Differential snapshot technologies are good for roll-backs and file
recovery, but may be dependent on the original copy, so are less useful for
disaster recovery.
Many NAS vendors offer tools which can snapshot data from a NAS
server or application server on one site to a NAS server at a recovery location.
However, in recent years snapshot technology has become less dependent on the
hardware - it used to be mainly an internal function of a disk array or NAS
server, but more and more software now offers snapshot capabilities.

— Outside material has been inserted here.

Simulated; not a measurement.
{"series": "Loss of PF3 from Ni(PF3)ₙ as a neutral molecule, in the gas", "what_changes": "the number of ligands, n", "about": "These values are gathered from the members' own records, and the series may have further members that aren't given here. A pair of members is compared in the methods that have both. The methods disagree on it if two put it in opposite orders, each by more than any stated margin, and it's otherwise too close to tell if one is within that margin. Signs are counted likewise. A percentage is null where the mean size is within the margin. Agreement between methods doesn't show that they're right.", "quantities": [{"quantity": "the reaction's enthalpy at 298 K, in kJ/mol", "methods_and_checks": ["Single points, in Gaussian bases, on PBE0-D3(BJ) structures, with shared vibrational and spin–orbit terms. CCSD(T) is in a triple-zeta basis, with MP2's correction to quadruple zeta. A member may never have been made. The check that follows covers only the members that are marked as within it. On 25 measured binding enthalpies of neutral ligands (mostly CO on transition metals, and amines and ethers on group 13), ωB97M-V is off by a mean of 13 kJ/mol (12%), and misses the marks that were set beforehand."], "members": [{"member": "Ni(PF3)4", "note": "It's within the check. In PBE0-D3(BJ), Ni(PF3)4 lies at a step in D3's energy, where the metal's dispersion coefficients switch with its coordination number. That can hold a structure like a wall, and falsely stiffen a vibration, and so move the reaction's enthalpy in every method. With ωB97M-V's structures and vibrations, which have no D3, that enthalpy in ωB97M-V stays at 140 kJ/mol.", "ωB97M-V": 139.8, "PBE0-D3(BJ)": 151.9, "r²SCAN-D4": 174.3, "ωB97M(2)": 187.9, "CCSD(T)": 159.0}, {"member": "Ni(PF3)3", "note": "It's within the check.", "ωB97M-V": 139.3, "PBE0-D3(BJ)": 152.1, "r²SCAN-D4": 168.8, "ωB97M(2)": 167.5, "CCSD(T)": 153.6}, {"member": "Ni(PF3)2", "note": "It's within the check.", "ωB97M-V": 146.0, "PBE0-D3(BJ)": 160.6, "r²SCAN-D4": 185.2, "ωB97M(2)": 178.0, "CCSD(T)": 152.9}], "agreement": {"margin": 4.0, "all methods": {"on_each_member's_sign": {"agree": 3, "disagree": 0}, "on_each_pair's_order": {"agree": 0, "disagree": 1, "too_close_to_tell": 2}}, "PBE0-D3(BJ) against ωB97M-V": {"on_each_member's_sign": {"agree": 3, "disagree": 0}, "on_each_pair's_order": {"agree": 2, "disagree": 0, "too_close_to_tell": 1}, "mean_difference": 13.2, "mean_absolute_difference_as_percent_of_the_mean_size": 9.3, "mean_absolute_difference_in_changes_between_members_as_percent_of_their_mean_size": 37.3}, "r²SCAN-D4 against ωB97M-V": {"on_each_member's_sign": {"agree": 3, "disagree": 0}, "on_each_pair's_order": {"agree": 2, "disagree": 0, "too_close_to_tell": 1}, "mean_difference": 34.4, "mean_absolute_difference_as_percent_of_the_mean_size": 24.3, "mean_absolute_difference_in_changes_between_members_as_percent_of_their_mean_size": 144.8}, "ωB97M(2) against ωB97M-V": {"on_each_member's_sign": {"agree": 3, "disagree": 0}, "on_each_pair's_order": {"agree": 1, "disagree": 1, "too_close_to_tell": 1}, "mean_difference": 36.1, "mean_absolute_difference_as_percent_of_the_mean_size": 25.5, "mean_absolute_difference_in_changes_between_members_as_percent_of_their_mean_size": 297.0}, "CCSD(T) against ωB97M-V": {"on_each_member's_sign": {"agree": 3, "disagree": 0}, "on_each_pair's_order": {"agree": 0, "disagree": 1, "too_close_to_tell": 2}, "mean_difference": 13.5, "mean_absolute_difference_as_percent_of_the_mean_size": 9.5, "mean_absolute_difference_in_changes_between_members_as_percent_of_their_mean_size": 183.6}}}, {"quantity": "the length of the bond that breaks, in Å", "methods_and_checks": ["Relaxed in PBE0-D3(BJ), in the DFT code. On 33 measured gas-phase bond lengths, PBE0-D3(BJ) is off by a mean of 0.009 Å (0.5%), and passes the marks that were set beforehand."], "members": [{"member": "Ni(PF3)4", "PBE0-D3(BJ)": 2.074}, {"member": "Ni(PF3)3", "PBE0-D3(BJ)": 2.073}, {"member": "Ni(PF3)2", "PBE0-D3(BJ)": 2.036}]}]}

Continuous data protection (CDP)
Sometimes called
real-time data protection, this captures and replicates file-level
changes as they happen, allowing you to wind the clock back on a file or system
to almost any previous point in time. The changes are stored at byte or block
level with metadata that notes which blocks changed and when, so there is often
no need to reconstruct the file for recovery - the CDP system simply gives you
back the version that existed at your chosen time. Any changes made since then
will need to be recovered some other way, for example via journaling within the
application.
CDP is only viable on disk, not tape, because it relies on having
random access to its stored data.
Depending on how the CDP process
functions, one potential drawback is that the more granular you make your CDP
system, the more it impacts performance of the system and application. So
technologies that do not rely solely on snapshot technology offer an advantage.
In addition, it can be necessary to roll forward or backward to find the version
you want. One option here is to use CDP to track and store changes at very
granular level, then convert the backed-up data to point-in-time snapshots for
easier recovery.
Beyond data protection, a well designed CDP solution can bring other
advantages, such as a lower impact on the application and server. It also moves
less data over the network than file-based protection schemes, as it sends only
the changed bytes.
Coherency and recovery
In order to be useful, a backup has to be coherent - a copy of
something that is in the middle of being updated cannot reliably be restored.

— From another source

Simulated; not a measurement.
{"series": "Films of PdCu (space group Pm-3m) with diffuse faces", "what_changes": "the face and the current's direction", "about": "These values are gathered from the members' own records, and the series may have further members that aren't given here. A pair of members is compared in the methods that have both. The methods disagree on it if two put it in opposite orders, each by more than any stated margin, and it's otherwise too close to tell if one is within that margin. Signs are counted likewise. A percentage is null where the mean size is within the margin. Agreement between methods doesn't show that they're right.", "quantities": [{"quantity": "the resistivity at 10 nm and 295 K, in µΩ cm", "methods_and_checks": ["Plane-wave PAW DFT, on perfect crystals, each at its functional's own 0 K lattice. Each film or square line is a flawless single crystal at 295 K, with the bulk's bands, and with walls that are assumed to scatter every electron diffusely. Grain boundaries, liners, surface states and confinement are left out, so the narrowest widths only show that model's limit. It's solved in the relaxation-time approximation, in which each state takes the transport time of the nearest patch of the Fermi surface in the bulk's full Boltzmann solution for scattering by phonons. A mean is over 192 evenly spread orientations, as for long grains in series. This model passed its lab check on elemental metals' films. With diffuse faces the main method differed from 16 measured rises in resistivity of thin single-crystal films, of 6 elemental metals and nearly all from one laboratory, by 39% on average (12 too low), where our limit for passing is 50%, and gave about half of the one magnet's. It differed from 12 less certain values by a factor of 1.5 on average. An earlier study of this model missed a stricter limit on more films. Lines are unchecked. No compound has a firm check. The indices count a conventional cell whose a, b and c are 2.98, 2.98 and 2.98 Å."], "members": [{"member": "(001), with the current along [100]", "r²SCAN": 12.4, "PBEsol": 12.0, "RPBE": 13.5, "r²SCAN with spin–orbit coupling": 12.9}, {"member": "(001), with the current at right angles to [100]", "r²SCAN": 12.4, "PBEsol": 12.0, "RPBE": 13.5, "r²SCAN with spin–orbit coupling": 12.9}, {"member": "(110), with the current along [001]", "r²SCAN": 7.98, "PBEsol": 8.45, "RPBE": 9.01, "r²SCAN with spin–orbit coupling": 8.26}, {"member": "(110), with the current at right angles to [001]", "r²SCAN": 5.73, "PBEsol": 6.2, "RPBE": 6.48, "r²SCAN with spin–orbit coupling": 5.88}, {"member": "(111), with the current along [10-1]", "r²SCAN": 8.87, "PBEsol": 9.14, "RPBE": 9.84, "r²SCAN with spin–orbit coupling": 9.19}, {"member": "(111), with the current at right angles to [10-1]", "r²SCAN": 8.87, "PBEsol": 9.14, "RPBE": 9.84, "r²SCAN with spin–orbit coupling": 9.19}], "agreement": {"margin": 0.09, "all methods": {"on_each_member's_sign": {"agree": 6, "disagree": 0}, "on_each_pair's_order": {"agree": 13, "disagree": 0, "too_close_to_tell": 2}}, "PBEsol against r²SCAN": {"on_each_member's_sign": {"agree": 6, "disagree": 0}, "on_each_pair's_order": {"agree": 13, "disagree": 0, "too_close_to_tell": 2}, "mean_difference": 0.113, "mean_absolute_difference_as_percent_of_the_mean_size": 4.1, "mean_absolute_difference_in_changes_between_members_as_percent_of_their_mean_size": 14.9}, "RPBE against r²SCAN": {"on_each_member's_sign": {"agree": 6, "disagree": 0}, "on_each_pair's_order": {"agree": 13, "disagree": 0, "too_close_to_tell": 2}, "mean_difference": 0.987, "mean_absolute_difference_as_percent_of_the_mean_size": 10.5, "mean_absolute_difference_in_changes_between_members_as_percent_of_their_mean_size": 4.7}, "r²SCAN with spin–orbit coupling against r²SCAN": {"on_each_member's_sign": {"agree": 6, "disagree": 0}, "on_each_pair's_order": {"agree": 13, "disagree": 0, "too_close_to_tell": 2}, "mean_difference": 0.345, "mean_absolute_difference_as_percent_of_the_mean_size": 3.7, "mean_absolute_difference_in_changes_between_members_as_percent_of_their_mean_size": 5.2}}}]}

With traditional backup methods, applications would be taken offline
for backup, usually overnight, but newer backup methods such as snapshots and
CDP are designed to work at any time.
Snapshots provide a relatively coarse temporal granularity, so are
more likely to produce a complete and coherent backup. However, they will miss
any updates made since the last snapshot. The fine-grained approach of CDP is
less likely to lose data, but it may be harder to bring the system back to a
coherent state.
How you achieve a coherent backup will depend on the application or
data.
For instance, with unstructured file systems you need to find a
known-good file version - typically the last closed or saved version. For files
that can stay open a long time, you need to initiate a file system flush and
create a pointer to that in the metadata.

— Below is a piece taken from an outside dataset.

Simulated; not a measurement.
{"formula": "Li2MnF6", "space_group": "P-3m1", "property": "dielectric response", "method": {"name": "r²SCAN+U (U = 1.7 eV on Mn) finite displacements for the vibrations and the Born charges, by forces and Berry phases, and HSE06 perturbation theory for the electronic permittivity, at 0 K, in its magnetic order", "program": "dft", "known_error": "In our tests of this method on magnetic insulators in which HSE06 gave a value, most of them with a U, the electronic permittivity was typically 5% from the measured one (12 crystals, whose mean errors reached 10%), and the static one typically 7% (15, many measured at room temperature, whose mean errors reached 21%)."}, "notes": ["Perturbation theory here doesn't take r²SCAN with spin, so the electronic permittivity is HSE06's, on the same structure.", "The indices and the reflectance, at normal incidence, hold well below the gap and above the vibrations, and the polarisability is by Clausius and Mossotti's relation. A single permittivity is a mean over directions, and the single index and the reflectance follow from the mean electronic permittivity. The principal indices are listed lowest first, and the birefringence is their spread.", "Tensors have x along a and y in the plane of a and b, and a Born tensor is that of the atom at its site's listed position, with a row for each direction of the field. An element's sites are numbered in the structure's order.", "The listed frequencies are harmonic, at Γ and transverse, with each degenerate set given once. Stability away from Γ wasn't calculated.", "The remaining notes are on the crystal's structure and ground state.", "In our tests on five chlorides and bromides, the gap in r²SCAN with a U was up to 1.5 eV too narrow. We have tested no fluoride, whose gap may be several eV too narrow.", "r²SCAN+U can choose the wrong magnetic order, or give one to a crystal that really has none."], "caution": "The crystal's structure or ground state is in some doubt; see the notes after the results.", "values": {"static_permittivity": 7.29, "electronic_permittivity": 2.45, "ionic_permittivity": 4.84, "refractive_index": 1.56, "principal_refractive_indices": [1.549, 1.572, 1.572], "birefringence": 0.023, "reflectance_below_the_gap": 0.048, "electronic_polarisability_Å3_per_formula_unit": 7.03, "static_permittivity_tensor": [[7.05, 0, 0], [0, 7.05, 0], [0, 0, 7.78]], "electronic_permittivity_tensor": [[2.47, 0, 0], [0, 2.47, 0], [0, 0, 2.4]], "born_charges_e": [{"site": "Li", "mean": 1.2, "tensor": [[1.22, 0, 0], [0, 1.24, -0.01], [0, 0.17, 1.14]]}, {"site": "Mn1", "mean": 3.48, "tensor": [[3.71, 0, 0], [0, 3.71, 0], [0, 0, 3.0]]}, {"site": "Mn2", "mean": 3.64, "tensor": [[3.59, 0, 0], [0, 3.59, 0], [0, 0, 3.73]]}, {"site": "F1", "mean": -0.94, "tensor": [[-1.27, 0.39, -0.29], [0.39, -0.81, 0.16], [-0.37, 0.21, -0.74]]}, {"site": "F2", "mean": -1.0, "tensor": [[-1.18, 0.34, 0.57], [0.34, -0.78, -0.33], [0.56, -0.32, -1.05]]}, {"site": "F3", "mean": -1.05, "tensor": [[-1.24, 0.36, 0.59], [0.36, -0.82, -0.34], [0.57, -0.33, -1.1]]}], "infrared_active_frequencies_cm-1": [96, 136, 153, 212, 237, 239, 271, 303, 305, 309, 310, 327, 346, 372, 412, 441, 487, 589, 590, 596, 629, 693], "permittivity_that_each_adds": [0.01, 0.02, 0.02, 0.82, 0.2, 1.19, 0.16, 0.0, 0.03, 0.32, 0.28, 0.03, 0.32, 0.48, 0.23, 0.03, 0.03, 0.18, 0.46, 0.01, 0.03, 0.01], "other_optical_frequencies_cm-1": [113, 115, 126, 131, 138, 144, 170, 184, 214, 241, 264, 277, 293, 312, 317, 319, 323, 330, 334, 338, 358, 384, 458, 501, 521, 525, 572, 603, 628, 660], "highest_polar_longitudinal_frequency_cm-1": 719}, "structure": {"cell": {"a": 8.462, "c": 4.376}, "sites": [["Li", "6g", 0.3429, 0, 0], ["Mn", "1a", 0, 0, 0], ["Mn", "2d", "1/3", "2/3", 0.492], ["F", "6i", 0.105, 0.895, 0.2182], ["F", "6i", 0.232, 0.768, 0.7281], ["F", "6i", 0.4354, 0.5646, 0.2517]], "relaxed_in": "r²SCAN+U (U = 1.7 eV on Mn)", "starting_structure": "a calculated one from the Materials Project"}, "ground_state": {"method": "r²SCAN+U", "program": "dft", "energy_above_hull_meV_per_atom": 32, "magnetic_order": "ferromagnetic", "kind_of_order_is_decided_in_this_method": false}, "notes_on_the_results": {"notes": ["Of the 4.84 that the ions add to the mean permittivity, 1.19 comes from the vibration at 239 cm⁻¹ (kinetic energy 62% Li and 30% F), 0.82 from that at 212 cm⁻¹ (87% Li and 13% F) and 0.48 from that at 372 cm⁻¹ (68% F, 18% Mn and 14% Li). The polar vibrations' mean frequency, weighted by what each adds and taken over inverse squares, is 280 cm⁻¹.", "The lowest optical vibration's kinetic energy is 57% F and 42% Mn, and the highest one's 50% F and 43% Mn.", "The structure's symmetry forbids piezoelectricity.", "For comparison, the crystal was relaxed again and calculated wholly in PBEsol, with a U of 3.9 eV on Mn. Its volume there is 2.0% larger. Its gap on the k-mesh is then 2.91 eV. That gives a mean electronic permittivity of 2.65 and a static one of 8.37, with the lowest vibration at 88 cm⁻¹. That relaxation, and any run in PBEsol with phonons or Berry phases, count in this record's times, but not in its values.", "The remaining notes are on the crystal's structure and ground state.", "The crystal lies 32 meV per atom above another structure of this formula, one from the Materials Project in space group P4_2/mnm.", "The magnetic order is undecided, since the lowest states are too close to rank with confidence.", "The gap depends on the order: in r²SCAN+U and on the same k-points, another state, with opposed spins and no net moment, has a gap that is 0.21 eV wider."]}, "run_times": {"this_property": ["r²SCAN+U finite-difference Γ-point phonons with their ground state (27 atoms, 36 k-points, spin-polarised): 3.5 min on 16 vCPUs (AMD EPYC).", "r²SCAN+U single point with Berry-phase polarisation (27 atoms, 54 k-points, spin-polarised): 21 s on 4 vCPUs (AMD EPYC).", "r²SCAN+U single point with Berry-phase polarisation, 18 runs (27 atoms, 54 k-points, spin-polarised): 13 to 25 s each on 16 vCPUs (AMD EPYC), summing to 5.8 min.", "HSE06 single point (27 atoms, 16 k-points, spin-polarised): 49 s on 16 vCPUs (AMD EPYC).", "HSE06 DFPT permittivity and Born charges with their ground state (27 atoms, 16 k-points, further k-points of its own for the field's response, spin-polarised): 3.8 min on 32 vCPUs (AMD EPYC).", "PBEsol+U single point (27 atoms, 36 k-points, spin-polarised): 22 s on 4 vCPUs (AMD EPYC).", "PBEsol+U single point (27 atoms, 180 k-points, spin-polarised): 10 s on 16 vCPUs (AMD EPYC).", "PBEsol+U relaxation (27 atoms, 36 k-points, spin-polarised, 6 steps): 11 s on 16 vCPUs (AMD EPYC).", "PBEsol+U single point with band energies, 2 runs (27 atoms, 180 k-points, spin-polarised): 13 s (bands at 25 k-points) and 18 s (bands at 66 k-points) on 16 vCPUs (AMD EPYC).", "PBEsol+U DFPT Γ-point phonons, permittivity and Born charges with their ground state (27 atoms, 72 k-points, further k-points of its own for the field's response, spin-polarised): 2.2 min on 16 vCPUs (AMD EPYC).", "Together these used 5.6 vCPU-hours."]}}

To recover data, you would then find the right point in the CDP
backup, wait for the data to copy back to the application server and then
reactivate the application. However, that means that the more data you have, and
the slower your network is, the longer recovery will take.
Fortunately, technologies are emerging to speed up this process. These
provide the application with an outline of the restored data that is enough to
let it start up, even though all the data has not yet truly been restored; a
software agent running alongside the application then watches for data requests
and reprioritizes the restoration process accordingly - in effect it streams
the data back as it is called for.
Schemes such as this can have applications up and running in less than
10 minutes, as the quickly recovered shell-file is just a few megabytes. Of
course it does still take time to fully restore the application, but it does
allow users to start using it again immediately.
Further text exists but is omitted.